One can see from the visual aid that the point of the story is "the LORD came down to see." All the word was united in a ungodly purpose. Most scholars believe that the tower of Babel was a ziggurat on which the people worshipped false gods or intended to worship false gods. Whatever the case, they were building a very tall tower, something of great human accomplishment. I am sure everyone on earth thought it was an amazing feat of human strength and ingenuity. Nevertheless, God has to bend way, way down to see what these puny humans are up to.

Now we know, first, that God is spirit (John 4:24) and so He doesn't "bend" down. We also know that God is omniscient (Psalm 147:4-5) so He does not need to come down to find out what the humans are doing. The author is using this kind of images to show us how infinitly small man's doings are to the Creator and Sustainer of life. Yes, they made a big tower, but only big in man's eyes. God has to bend down and squint to get a good look at it.

You may say, "I see how each word pair relates in this passage. However, there is one set of words that I do not see how they relate. Specifically, 'Come let us make bricks' and 'Come let us confuse.' Why are these in parallel with each other?" This is what make the whole story interesting, creative, and frankly, almost funny.

In the Hebrew, the word for bricks is LBN and the word for confuse is "NBL." Thus, these words are parallel but only because they are the same word but read in the wrong direction. God is saying, you think that you are going to make bricks but I am going to turn that around on you and then you will be confused. Even the words of the story get turned around and make confusion - literally. (Click for larger image)

The story is not only an amazing story of God's power and sovereignty. It is also evidence that the word of God is not only revelation of God, but it is a work of art. God could have revealed Himself to us in a bland lists and plain stories. Instead, He uses the authors' gifts and style to produce an exciting and living revelation of Himself.
= = =
_What to work on:_ In the passage about the tower of Babel, what Hebrew words for "bricks" and "confuse" are given?

_Dataset excerpt:_
= = =
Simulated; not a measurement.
{"formula": "Y3Ru2Ge7", "space_group": "Cmmm", "property": "plasma frequency and Fermi velocity", "method": {"name": "r²SCAN", "program": "The DFT code and BoltzTraP2 26.3.1", "known_error": "In our tests on 28 metals, its plasma frequencies missed the measured ones by 13% in the median and were mostly too high, most of all in the magnets Fe and FeSn, at 1.7 and 2.6 times the measured."}, "notes": ["BoltzTraP2 interpolated the bands from 1090 irreducible k-points. The sums over the Fermi surface are at 300 K, without spin–orbit coupling. The plasma frequency is Drude's, unscreened. All electrons are taken to have one mean free path λ, which isn't calculated. Correlations that make electrons heavier are left out."], "structure": {"cell": {"a": 4.333, "b": 25.327, "c": 4.259}, "sites": [["Y", "2a", 0, 0, 0], ["Y", "4j", 0, 0.3164, 0.5], ["Ru", "4i", 0, 0.1276, 0], ["Ge", "2c", 0.5, 0, 0.5], ["Ge", "4i", 0, 0.2221, 0], ["Ge", "4i", 0, 0.414, 0], ["Ge", "4j", 0, 0.0848, 0.5]], "relaxed_in": "r²SCAN", "starting_structure": "a calculated one from the Alexandria database"}, "values": {"plasma_frequency_eV": 3.55, "rms_fermi_velocity_1e5_m_per_s": 5.16, "resistivity_times_mean_free_path_1e-16_ohm_m2": 21.6, "lowest_plasma_frequency_eV": 2.08, "highest_plasma_frequency_eV": 4.37, "resistivity_times_mean_free_path_along_best_axis_1e-16_ohm_m2": 14.5, "resistivity_times_mean_free_path_along_worst_axis_1e-16_ohm_m2": 50.3}, "ground_state": {"method": "r²SCAN", "program": "dft", "energy_above_hull_meV_per_atom": 50, "magnetic_order": "none"}, "notes_on_the_results": {"notes": ["The plasma frequency is 4.37 eV along c, 3.79 along a and 2.08 along b, with a root mean square of 3.55. On their own k-mesh, these sums have 0.35 states per eV and atom at the Fermi level.", "The resistivity times λ is 14.5 × 10⁻¹⁶ Ω m² along c, 20.0 along a and 50.3 along b, with a harmonic mean of 21.6."]}, "run_times": {"this_property": ["r²SCAN single point with band energies, 7 runs (12 atoms, 243 k-points): from 14 s (bands at 176 k-points) to 35 s (bands at 1,090 k-points) on 16 vCPUs (AMD EPYC), summing to 2.9 min.", "BoltzTraP2, band interpolation and Boltzmann transport, 4 runs (12 atoms): from 4 s (5 bands, 75 irreducible k-points) to 11 s (6 bands, 1,090 irreducible k-points) on 4 vCPUs (AMD EPYC), summing to 24 s.", "Together these used 48 vCPU-minutes."]}}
= = =
_Output of the exercise:_ The word for bricks is LBN, and the word for confuse is NBL.